From: Simon Sapin <simon.sapin@kozea.fr>
Date: Sat, 09 Jun 2012 11:25:19 +0200
To: www-style@w3.org
Message-ID: <4FD3167F.4050206@kozea.fr>
Le 09/06/2012 06:01, Kang-Hao (Kenny) Lu a écrit :
> 2. Instead of describing open-* (or close-*) token, it might be more
> readable just to use the character literally like '(', '{' and so on.
> Also, it might be more readable to fold, say, open-* in three lines in
> to a single line: '(', '{', '['.

Agreed. I never remember which is a bracket or a brace in English. 
Apparently the "correct" naming is not obvious at all:
https://en.wikipedia.org/wiki/%28#List_of_types

This is made worse by the current state of the draft. Maybe a 
search-and-replace went wrong?

> The output of the tokenization step is [...] open-bracket,
> close-bracket, open-paren, close-paren, open-bracket, close-bracket.

> 3.4.3. Data state
> U+005D RIGHT SQUARE BRACKET (])
>     Emit a close-bracket token. Remain in this state.
> U+007D RIGHT CURLY BRACKET (})
>     Emit a close-bracket token. Remain in this state.

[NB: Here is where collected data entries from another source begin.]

Relaxed structures from a DFT study of interstitial Pd in ZrO2 (P21/c)

They can include metastable forms and reference structures, such as a clean host or a free molecule. Learned potentials proposed many of the starting structures, and made any amorphous part.

A periodic cell (O48PdZr24, charge +1, net moment 1 μB), relaxed in HSE06:
73
Lattice="6.0144 -5.2253 -5.2696 6.0144 5.2253 -5.2696 3.4302 0 10.5104" pbc="T T T"
O 8.496 0.838 -7.076
Zr 10.209 -0.229 -6.75
Zr 7.311 -2.788 -6.366
Zr 7.346 2.384 -6.395
O 9.057 -1.755 -6.05
O 10.941 1.257 -5.359
O 6.259 -1.258 -5.193
O 11.4 -1.268 -5.136
O 6.184 3.939 -5.11
O 8.143 1.753 -4.5
O 8.018 -3.401 -4.354
Zr 9.854 -2.383 -4.154
Zr 9.891 2.787 -4.185
Zr 6.992 0.228 -3.802
Zr 12.097 0.204 -3.737
Zr 6.713 -5.036 -3.58
O 8.707 -0.835 -3.476
O 5.423 1.34 -2.815
O 10.523 1.345 -2.762
O 5.267 -3.855 -2.694
O 5.919 -1.375 -2.589
O 10.98 -1.356 -2.524
O 5.763 3.881 -2.468
O 2.64 0.974 -1.901
O 7.634 -4.388 -1.793
O 7.688 0.866 -1.844
O 12.829 0.863 -1.824
Zr 4.473 -0.196 -1.705
Zr 9.413 -0.216 -1.534
Zr 14.547 -0.223 -1.534
Zr 6.511 -2.835 -1.079
Zr 6.542 2.406 -1.101
O 3.161 -1.815 -0.919
O 8.244 -1.76 -0.837
O 8.242 3.498 -0.797
O 5.002 1.283 -0.172
O 10.082 1.271 -0.143
Pd 2.597 0.011 0.003
O 5.434 -1.271 0.065
O 10.548 -1.272 0.102
O 7.249 -3.478 0.821
O 7.274 1.75 0.805
O 12.389 1.755 0.793
Zr 8.983 -2.398 1.087
Zr 8.993 2.838 1.091
Zr 6.083 0.221 1.492
Zr 11.218 0.215 1.493
O 7.802 -0.863 1.782
O 12.941 -0.87 1.805
O 7.815 4.355 1.821
O 2.533 -0.976 1.891
O 9.672 -3.884 2.522
O 4.471 1.326 2.477
O 9.651 1.354 2.482
O 4.945 -1.343 2.706
O 10.108 -1.346 2.722
O 10.144 3.898 2.752
O 6.802 0.869 3.406
Zr 3.399 -0.223 3.729
Zr 8.534 -0.204 3.696
Zr 5.633 -2.83 4.142
Zr 5.622 2.385 4.137
O 7.368 -1.748 4.407
O 7.341 3.474 4.424
O 4.05 1.261 5.136
O 9.231 1.267 5.095
O 9.184 -3.957 5.162
O 4.552 -1.262 5.364
O 6.376 1.722 6.025
Zr 8.108 -2.395 6.306
Zr 8.073 2.817 6.329
Zr 5.202 0.22 6.771
O 6.98 -0.845 7.024

A periodic cell (O48PdZr24), relaxed in HSE06:
73
Lattice="6.0144 -5.2253 -5.2696 6.0144 5.2253 -5.2696 3.4302 0 10.5104" pbc="T T T"
O 8.575 0.876 -7.101
Zr 10.33 -0.273 -6.895
Zr 7.375 -2.85 -6.383
Zr 7.356 2.4 -6.361
O 9.166 -1.859 -6.193
O 10.99 1.243 -5.42
O 11.537 -1.34 -5.212
O 6.25 3.984 -5.188
O 6.25 -1.286 -5.137
O 8.15 -3.53 -4.526
Pd 9.267 0.295 -4.543
O 7.911 1.983 -4.325
Zr 9.885 -2.422 -4.224
Zr 6.809 0.18 -3.673
Zr 12.094 0.199 -3.747
O 8.477 -1.158 -3.31
O 5.383 -3.891 -2.778
O 5.319 1.338 -2.729
O 10.572 1.429 -2.717
O 5.876 3.855 -2.578
O 5.786 -1.351 -2.484
O 10.977 -1.322 -2.528
O 7.697 -4.323 -1.844
O 2.505 0.817 -1.826
O 7.699 0.836 -1.846
O 12.856 0.866 -1.843
Zr 14.575 -0.217 -1.564
Zr 9.413 -0.256 -1.519
Zr 4.235 -0.227 -1.507
Zr 6.52 -2.835 -1.091
Zr 6.532 2.384 -1.121
O 8.273 3.465 -0.856
O 3.088 -1.767 -0.793
O 8.211 -1.713 -0.748
O 4.957 1.241 -0.117
O 10.086 1.243 -0.121
O 5.396 -1.274 0.145
O 10.555 -1.282 0.106
O 7.274 -3.509 0.799
O 7.293 1.711 0.78
O 12.405 1.729 0.786
Zr 8.986 -2.4 1.107
Zr 8.998 2.818 1.084
Zr 3.819 -2.297 1.153
Zr 0.927 0.239 1.498
Zr 6.092 0.223 1.531
Zr 11.22 0.216 1.516
O 7.799 -0.895 1.837
O 12.968 -0.877 1.756
O 2.689 -0.78 1.814
O 7.807 4.333 1.799
O 9.663 -3.891 2.491
O 9.662 1.333 2.505
O 4.535 1.371 2.508
O 10.135 -1.347 2.739
O 10.131 3.861 2.73
O 4.973 -1.297 2.766
O 6.843 0.88 3.431
Zr 3.405 -0.191 3.743
Zr 8.555 -0.233 3.725
Zr 5.652 2.393 4.149
Zr 5.642 -2.831 4.156
O 7.367 -1.746 4.439
O 7.376 3.474 4.421
O 9.222 -3.95 5.118
O 9.202 1.246 5.128
O 4.078 1.272 5.135
O 4.547 -1.275 5.38
O 6.4 1.735 6.058
Zr 8.108 -2.413 6.342
Zr 8.142 2.822 6.316
Zr 5.222 0.206 6.773
O 6.944 -0.881 7.064

A periodic cell (O48PdZr24, charge +4), relaxed in DD-RSH-CAM:
73
Lattice="6.0144 -5.2253 -5.2696 6.0144 5.2253 -5.2696 3.4302 0 10.5104" pbc="T T T"
O 8.506 0.881 -7.139
Zr 10.216 -0.218 -6.894
Zr 7.332 2.385 -6.403
O 9.081 -1.75 -6.106
O 11.506 -1.222 -5.272
O 10.811 1.22 -5.312
O 6.231 -1.252 -5.216
O 6.195 3.933 -5.179
O 8.068 1.705 -4.484
O 8.084 -3.452 -4.415
Zr 10.081 -2.338 -4.428
Zr 9.711 2.859 -4.129
Zr 6.893 0.231 -3.802
Zr 12.1 0.217 -3.69
O 8.71 -0.939 -3.491
O 5.389 1.239 -2.752
O 5.265 -3.956 -2.735
Pd 8.151 -2.613 -2.657
O 6.334 -1.678 -2.666
O 10.512 1.395 -2.727
O 11.037 -1.27 -2.579
O 5.79 3.829 -2.588
O 7.752 0.866 -1.908
O 12.863 0.922 -1.86
O 7.592 -4.287 -1.824
O 2.493 0.893 -1.774
Zr 14.54 -0.236 -1.569
Zr 4.103 -0.15 -1.495
Zr 9.5 -0.102 -1.539
Zr 6.59 2.365 -1.185
Zr 6.221 -2.889 -0.886
O 8.218 -1.774 -0.9
O 3.013 -1.72 -0.764
O 8.234 3.52 -0.831
O 4.969 1.282 -0.114
O 10.107 1.291 -0.136
O 5.318 -1.284 0.069
O 10.492 -1.269 0.082
O 7.275 1.718 0.719
O 12.412 1.735 0.742
O 7.222 -3.477 0.791
Zr 9.015 -2.464 1.086
Zr 8.97 2.839 1.088
Zr 0.787 0.101 1.495
Zr 6.184 0.149 1.45
Zr 11.207 0.235 1.496
O 7.794 -0.895 1.729
O 12.884 -0.923 1.786
O 7.796 4.342 1.825
O 2.536 -0.866 1.862
O 9.689 -3.886 2.482
O 9.611 1.343 2.475
O 3.956 1.676 2.621
O 10.043 -1.34 2.714
O 4.899 -1.24 2.708
O 10.121 3.882 2.721
O 6.63 0.902 3.298
Zr 8.508 -0.184 3.692
Zr 3.394 -0.232 3.757
Zr 5.648 -2.79 4.143
Zr 10.717 -2.761 4.11
Zr 5.604 2.461 4.179
O 7.336 -1.677 4.439
O 7.32 3.489 4.454
O 9.24 -3.957 5.114
O 9.18 1.262 5.092
O 4.056 1.251 5.171
O 4.538 -1.263 5.373
O 6.381 1.676 6.027
Zr 8.114 -2.462 6.286
Zr 8.069 2.789 6.322
Zr 5.209 0.183 6.773
O 7.089 -0.903 7.168

A periodic cell (O48PdZr24, charge +3, net moment 1 μB), relaxed in DD-RSH-CAM:
73
Lattice="6.0144 -5.2253 -5.2696 6.0144 5.2253 -5.2696 3.4302 0 10.5104" pbc="T T T"
O 8.558 0.89 -7.15
Zr 10.278 -0.21 -6.805
Zr 7.422 2.423 -6.391
Zr 7.404 -2.824 -6.337
O 9.107 -1.725 -6.081
O 10.952 1.287 -5.433
O 6.303 -1.295 -5.215
O 11.415 -1.256 -5.168
O 6.236 3.932 -5.149
O 8.151 -3.506 -4.49
O 8.07 1.743 -4.537
Zr 4.787 -2.481 -4.181
Zr 9.848 -2.37 -4.193
Zr 9.837 2.834 -4.211
Zr 4.734 2.876 -4.141
Zr 6.938 0.205 -3.753
Zr 12.09 0.242 -3.794
O 8.641 -0.871 -3.463
O 5.404 -3.888 -2.773
O 5.354 1.35 -2.775
O 10.514 1.375 -2.815
O 5.775 -1.334 -2.561
O 10.954 -1.303 -2.559
O 5.838 3.887 -2.517
O 7.718 -4.323 -1.873
O 7.681 0.919 -1.883
O 12.821 0.922 -1.878
O 2.507 0.868 -1.843
Zr 9.384 -0.174 -1.586
Zr 4.283 -0.166 -1.543
Zr 14.475 -0.218 -1.518
Zr 6.509 -2.828 -1.14
Zr 6.514 2.418 -1.121
O 3.075 -1.713 -0.876
O 8.207 -1.693 -0.846
O 8.259 3.513 -0.804
O 10.124 1.317 -0.185
O 4.962 1.275 -0.15
O 10.548 -1.234 0.033
O 5.372 -1.248 0.092
O 7.254 -3.479 0.741
O 12.48 1.757 0.707
O 7.267 1.733 0.802
Zr 8.959 -2.382 0.997
Zr 8.938 2.843 1.051
Zr 11.329 0.253 1.42
Zr 0.96 0.205 1.525
Zr 6.057 0.202 1.481
O 2.661 -0.894 1.819
O 7.833 -0.852 1.778
O 12.983 -0.876 1.786
O 7.79 4.362 1.822
O 9.728 1.351 2.43
O 9.557 -3.829 2.547
O 4.571 1.366 2.498
O 10.235 -1.377 2.618
O 4.988 -1.314 2.724
O 10.06 3.906 2.749
Zr 8.834 -0.222 3.465
O 6.896 0.899 3.461
Zr 3.4 -0.185 3.7
Zr 5.605 -2.834 4.088
Zr 5.564 2.518 4.113
O 7.412 -1.655 4.392
O 7.306 3.513 4.476
O 9.238 -3.961 5.142
O 9.107 1.189 5.109
O 4.056 1.318 5.147
Pd 6.926 0.043 5.228
O 4.601 -1.187 5.361
O 6.363 1.712 6.067
O 6.895 -0.845 6.979
Zr 4.943 0.239 6.958

A periodic cell (O48PdZr24, charge +2), relaxed in DD-RSH-CAM:
73
Lattice="6.0144 -5.2253 -5.2696 6.0144 5.2253 -5.2696 3.4302 0 10.5104" pbc="T T T"
O 8.523 0.902 -7.105
Zr 10.187 -0.227 -6.745
Zr 7.288 -2.758 -6.373
Zr 7.321 2.371 -6.393
O 9.031 -1.729 -6.03
O 10.952 1.274 -5.368
O 6.248 -1.275 -5.183
O 11.386 -1.267 -5.13
O 6.156 3.946 -5.098
O 8.169 1.729 -4.519
O 8.087 -3.517 -4.438
Zr 9.88 -2.371 -4.157
Zr 9.913 2.757 -4.178
Zr 7.013 0.225 -3.806
Zr 12.115 0.203 -3.736
Zr 6.66 -5.031 -3.584
O 8.68 -0.9 -3.447
O 5.431 1.333 -2.82
O 10.546 1.327 -2.773
O 5.264 -3.849 -2.698
O 5.923 -1.378 -2.585
O 10.97 -1.358 -2.51
O 5.755 3.89 -2.462
O 7.708 0.888 -1.884
O 12.86 0.9 -1.861
O 7.647 -4.366 -1.85
O 2.621 0.897 -1.773
Zr 4.526 -0.199 -1.698
Zr 9.411 -0.227 -1.533
Zr 14.535 -0.229 -1.533
Zr 6.531 -2.842 -1.077
Zr 6.562 2.402 -1.11
O 3.098 -1.705 -0.839
O 8.228 -1.731 -0.801
O 8.241 3.527 -0.828
O 5.03 1.277 -0.183
O 10.1 1.272 -0.159
Pd 2.587 0.002 -0.004
O 5.421 -1.282 0.07
O 10.531 -1.273 0.118
O 7.28 -3.521 0.781
O 7.3 1.724 0.759
O 12.405 1.725 0.757
Zr 8.981 -2.392 1.089
Zr 8.989 2.836 1.081
Zr 6.096 0.227 1.492
Zr 11.22 0.226 1.493
O 2.552 -0.895 1.762
O 7.771 -0.901 1.818
O 12.92 -0.893 1.846
O 7.8 4.319 1.847
O 9.719 -3.88 2.512
O 4.492 1.327 2.461
O 9.661 1.356 2.469
O 4.899 -1.347 2.716
O 10.084 -1.329 2.733
O 10.124 3.897 2.769
O 6.817 0.906 3.38
Zr 3.4 -0.19 3.723
Zr 8.516 -0.204 3.695
Zr 5.636 -2.835 4.139
Zr 5.626 2.386 4.147
O 7.335 -1.704 4.449
O 7.315 3.501 4.47
O 4.067 1.258 5.114
O 9.246 1.265 5.088
O 9.196 -3.947 5.158
O 4.535 -1.259 5.384
O 6.377 1.693 6.054
Zr 8.086 -2.386 6.306
Zr 8.054 2.821 6.338
Zr 5.201 0.188 6.776
O 6.967 -0.866 7.082

A periodic cell (O48PdZr24, charge +1, net moment 1 μB), relaxed in DD-RSH-CAM:
73
Lattice="6.0144 -5.2253 -5.2696 6.0144 5.2253 -5.2696 3.4302 0 10.5104" pbc="T T T"
O 8.516 0.863 -7.11
Zr 10.203 -0.228 -6.749
Zr 7.314 -2.782 -6.365
Zr 7.357 2.373 -6.402
O 9.042 -1.723 -6.029
O 10.959 1.26 -5.369
O 6.241 -1.261 -5.184
O 11.382 -1.269 -5.124
O 6.171 3.943 -5.095
O 8.159 1.721 -4.522
O 8.029 -3.405 -4.378
Zr 9.888 2.781 -4.187
Zr 9.843 -2.373 -4.148
Zr 6.998 0.227 -3.803
Zr 12.104 0.205 -3.737
Zr 6.722 -5.028 -3.582
O 8.687 -0.86 -3.442
O 5.423 1.33 -2.823
O 10.542 1.342 -2.776
O 5.283 -3.862 -2.705
O 5.903 -1.367 -2.578
O 10.962 -1.351 -2.508
O 5.762 3.892 -2.46
O 7.707 0.904 -1.876
O 12.853 0.893 -1.856
O 2.631 0.977 -1.899
O 7.653 -4.359 -1.824
Zr 4.464 -0.203 -1.702
Zr 9.404 -0.218 -1.533
Zr 14.544 -0.227 -1.53
Zr 6.513 -2.834 -1.08
Zr 6.547 2.4 -1.098
O 3.152 -1.812 -0.896
O 8.22 -1.726 -0.805
O 8.219 3.533 -0.772
O 5.014 1.279 -0.187
O 10.101 1.272 -0.158
Pd 2.595 0.007 0.002
O 5.421 -1.278 0.08
O 10.529 -1.273 0.118
O 7.27 -3.512 0.787
O 7.297 1.717 0.77
O 12.412 1.722 0.762
Zr 8.975 -2.393 1.088
Zr 8.987 2.841 1.094
Zr 6.087 0.225 1.489
Zr 11.226 0.217 1.492
O 7.779 -0.894 1.814
O 12.922 -0.907 1.836
O 2.541 -0.98 1.89
O 7.793 4.321 1.853
O 9.688 -3.882 2.508
O 4.49 1.328 2.462
O 9.669 1.35 2.467
O 4.929 -1.345 2.72
O 10.09 -1.344 2.736
O 10.126 3.896 2.767
O 6.823 0.902 3.375
Zr 3.396 -0.224 3.726
Zr 8.527 -0.207 3.696
Zr 5.642 -2.834 4.141
Zr 5.629 2.382 4.135
O 7.347 -1.715 4.441
O 7.318 3.506 4.459
O 9.196 -3.95 5.147
O 4.069 1.265 5.123
O 9.249 1.268 5.082
O 4.532 -1.267 5.376
O 6.398 1.689 6
Zr 8.105 -2.395 6.308
Zr 8.068 2.822 6.328
Zr 5.205 0.221 6.773
O 6.962 -0.872 7.054

A periodic cell (O48PdZr24), relaxed in DD-RSH-CAM:
73
Lattice="6.0144 -5.2253 -5.2696 6.0144 5.2253 -5.2696 3.4302 0 10.5104" pbc="T T T"
O 8.589 0.906 -7.128
Zr 10.322 -0.272 -6.894
Zr 7.383 -2.852 -6.387
Zr 7.359 2.4 -6.362
O 9.142 -1.82 -6.147
O 11.027 1.235 -5.438
O 11.511 -1.35 -5.193
O 6.228 3.984 -5.174
O 6.23 -1.287 -5.121
Pd 9.269 0.293 -4.551
O 8.164 -3.557 -4.546
O 7.915 1.976 -4.355
Zr 9.876 -2.426 -4.213
Zr 12.106 0.199 -3.751
Zr 6.82 0.185 -3.676
O 8.485 -1.168 -3.291
O 5.396 -3.894 -2.794
O 5.337 1.333 -2.741
O 10.596 1.428 -2.741
O 5.856 3.859 -2.562
O 5.779 -1.344 -2.475
O 10.963 -1.319 -2.514
O 7.716 -4.293 -1.874
O 2.531 0.854 -1.857
O 7.715 0.858 -1.869
O 12.878 0.897 -1.877
Zr 14.566 -0.221 -1.563
Zr 9.407 -0.262 -1.514
Zr 4.232 -0.228 -1.511
Zr 6.532 -2.839 -1.096
Zr 6.53 2.384 -1.116
O 3.07 -1.733 -0.77
O 8.246 3.495 -0.822
O 8.195 -1.686 -0.719
O 4.969 1.241 -0.126
O 10.104 1.246 -0.137
O 10.538 -1.286 0.121
O 5.378 -1.276 0.157
O 7.301 -3.54 0.768
O 7.307 1.681 0.753
O 12.425 1.695 0.753
Zr 8.983 -2.399 1.112
Zr 8.989 2.819 1.086
Zr 3.808 -2.294 1.154
Zr 0.93 0.238 1.497
Zr 6.098 0.222 1.53
Zr 11.226 0.218 1.514
O 12.948 -0.907 1.788
O 2.666 -0.809 1.847
O 7.791 4.303 1.827
O 7.779 -0.927 1.866
O 9.682 -3.896 2.479
O 9.678 1.331 2.488
O 4.551 1.366 2.495
O 10.113 3.865 2.744
O 4.953 -1.296 2.779
O 10.117 -1.345 2.754
O 6.861 0.908 3.4
Zr 3.397 -0.198 3.748
Zr 8.549 -0.235 3.727
Zr 5.66 2.39 4.147
Zr 5.648 -2.836 4.151
O 7.346 -1.715 4.468
O 7.355 3.505 4.453
O 9.242 -3.947 5.102
O 4.096 1.271 5.119
O 9.214 1.25 5.112
O 4.53 -1.281 5.396
O 6.419 1.704 6.027
Zr 8.1 -2.41 6.34
Zr 8.135 2.822 6.318
Zr 5.23 0.208 6.771
O 6.923 -0.915 7.094

A periodic cell (O48PdZr24, charge +3, atomic moments summing to 0.9 μB), relaxed in r2SCAN:
73
Lattice="6.0144 -5.2253 -5.2696 6.0144 5.2253 -5.2696 3.4302 0 10.5104" pbc="T T T"
O 8.475 0.84 -7.051
Zr 10.219 -0.207 -6.835
Zr 7.313 -2.781 -6.366
Zr 7.325 2.4 -6.376
O 9.122 -1.784 -6.115
O 10.786 1.227 -5.271
O 6.268 -1.261 -5.15
O 11.509 -1.208 -5.229
O 6.229 3.955 -5.156
O 8.15 -3.467 -4.398
O 8.031 1.771 -4.41
Zr 10.089 -2.379 -4.349
Zr 9.726 2.862 -4.084
Zr 6.848 0.257 -3.766
Zr 12.075 0.227 -3.67
O 8.672 -0.876 -3.504
O 5.284 -3.888 -2.677
O 5.333 1.333 -2.741
O 10.468 1.379 -2.689
Pd 8.103 -2.57 -2.627
O 10.987 -1.312 -2.563
O 5.816 3.877 -2.552
O 5.917 -1.397 -2.514
O 7.611 -4.293 -1.757
O 7.694 0.866 -1.839
O 12.8 0.869 -1.771
O 2.477 0.854 -1.728
Zr 4.186 -0.189 -1.513
Zr 14.545 -0.207 -1.528
Zr 9.459 -0.11 -1.508
Zr 6.556 2.401 -1.152
Zr 6.191 -2.826 -0.871
O 3.076 -1.781 -0.81
O 8.116 -1.707 -0.841
O 8.249 3.502 -0.836
O 4.959 1.281 -0.139
O 10.053 1.302 -0.092
O 10.487 -1.248 0.085
O 5.31 -1.251 0.167
O 7.204 1.803 0.83
O 12.364 1.788 0.846
O 7.165 -3.425 0.871
Zr 8.974 -2.411 1.119
Zr 8.963 2.855 1.124
Zr 0.801 0.144 1.539
Zr 6.085 0.223 1.544
Zr 11.183 0.237 1.524
O 7.795 -0.835 1.762
O 12.926 -0.843 1.771
O 7.807 4.406 1.814
O 2.577 -0.819 1.855
O 9.628 -3.859 2.531
O 4.406 1.408 2.524
O 9.599 1.362 2.518
O 10.096 -1.341 2.728
O 10.119 3.896 2.745
O 4.935 -1.306 2.77
O 6.739 0.853 3.458
Zr 8.525 -0.191 3.726
Zr 3.423 -0.216 3.78
Zr 5.633 -2.79 4.186
Zr 5.607 2.432 4.171
O 7.382 -1.747 4.434
O 7.347 3.47 4.425
O 9.157 1.274 5.141
O 9.224 -3.946 5.181
O 4.001 1.293 5.165
O 4.546 -1.238 5.394
O 6.32 1.773 6.102
Zr 8.092 -2.409 6.359
Zr 8.066 2.821 6.35
Zr 5.183 0.218 6.806
O 6.985 -0.821 7.085

A periodic cell (O48PdZr24, charge +3, atomic moments summing to 0.9 μB), relaxed in r2SCAN:
73
Lattice="6.0144 -5.2253 -5.2696 6.0144 5.2253 -5.2696 3.4302 0 10.5104" pbc="T T T"
O 8.503 0.89 -7.083
Zr 10.196 -0.211 -6.767
O 9.058 -1.747 -6.08
O 10.935 1.264 -5.366
O 11.418 -1.28 -5.178
O 6.283 -1.234 -5.23
O 6.33 4.021 -5.174
O 8.159 1.794 -4.503
O 8.079 -3.488 -4.415
Zr 9.904 -2.355 -4.153
Zr 9.935 2.757 -4.188
Zr 7.025 0.248 -3.835
Zr 12.115 0.208 -3.759
Zr 6.662 -4.993 -3.571
O 8.719 -0.843 -3.509
O 10.522 1.343 -2.764
O 5.427 1.362 -2.817
O 5.243 -3.82 -2.691
O 5.964 -1.386 -2.647
O 11.024 -1.339 -2.549
O 5.778 3.894 -2.509
O 7.629 -4.396 -1.804
Zr 4.546 -0.212 -1.777
O 7.662 0.833 -1.839
O 2.622 0.907 -1.808
O 12.836 0.859 -1.834
Zr 14.574 -0.18 -1.579
Zr 9.426 -0.212 -1.543
Zr 6.532 -2.82 -1.083
Zr 6.55 2.423 -1.136
O 8.278 -1.775 -0.868
O 3.126 -1.681 -0.892
O 8.261 3.466 -0.922
O 10.062 1.284 -0.152
O 4.82 1.215 -0.134
O 5.453 -1.275 0.027
Pd 2.634 0.043 -0.022
O 10.583 -1.251 0.073
O 7.255 -3.455 0.821
O 7.181 1.792 0.777
O 12.373 1.795 0.778
Zr 8.999 -2.375 1.068
Zr 8.984 2.831 1.056
Zr 6.075 0.203 1.502
Zr 11.219 0.242 1.468
O 2.586 -0.856 1.748
O 7.816 -0.826 1.747
O 12.976 -0.811 1.762
O 7.846 4.384 1.76
O 9.695 -3.86 2.506
O 4.469 1.352 2.5
O 9.622 1.375 2.467
O 4.942 -1.334 2.68
O 10.128 -1.31 2.684
O 10.165 3.905 2.696
O 6.786 0.866 3.427
Zr 3.424 -0.167 3.717
Zr 8.534 -0.177 3.676
Zr 5.637 -2.82 4.12
Zr 10.723 -2.723 4.1
Zr 5.642 2.421 4.135
Zr 10.744 2.396 4.082
O 7.382 -1.745 4.362
O 7.428 3.465 4.402
O 4.071 1.271 5.134
O 9.231 1.306 5.092
O 9.193 -3.924 5.155
O 4.539 -1.247 5.329
O 6.371 1.778 6.1
Zr 8.106 -2.385 6.261
Zr 8.082 2.837 6.317
Zr 5.193 0.2 6.743
O 7.001 -0.813 6.991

This might be why the open-brace token appears twice in at-rule mode 
(switch to at-rule-block mode & Consume a block.)


EOF in blocks
============

In "Consume a block":
> EOF token
>     Return nothing.

This does not match the "Unexpected end of style sheet" rule of CSS 2.1. 
Instead, EOF should be the same as finding the ending token (close and 
return the block normally, unless an error was previously found.)


!important
==========

Where should be !important be parsed? I think it should be in or near 
"Declaration-value mode". But then what about descriptors? (see below)


Issue 4
=======

{} blocks can contains a variety of things:

* @font-face: descriptor declarations (name ':' value)
* style rules: property declarations (descriptors with an optional 
!important)
* @page: at-rules mixed with property declarations
* @media: any statement
* @region: style rules
* @keyframes, future modules: something else

I think that Syntax3 should not make any assumption on the content of 
at-rules and do something like this instead:

The output of Syntax3’s tree construction can contain "unparsed 
at-rules" with each:

* an at-keyword
* a "head" (everything after the at-keyword and before ';' or '{')
* an optional "body".

The body is missing if the at-rule ends with ';'. It is the content of 
the {} block otherwise. The head and body (if any) are both a mixed list 
of tokens, functions and blocks. (There is no [](){} of function tokens: 
these have been turned into nested function/block objects, or have 
triggered a nesting error.)

There is not guarantee on the shape of the at-rule’s content except that 
is is "well-formed" according to the 'at-rule' production of the core 
grammar. (ie. no nesting error, no cdo or cdc token, ...)

Only then, each CSS module (or wherever a particular at-rule is defined) 
would have its own parser for the head and body of an at-rule.

Syntax3 can have pre-defined procedures (like "parse a sequence of 
descriptors") that can be used by the at-rule parsers. These can then be 
very simple (@font-face) or more complex (@keyframes) as needed.


-- 
Simon Sapin
Received on Saturday, 9 June 2012 09:25:49 UTC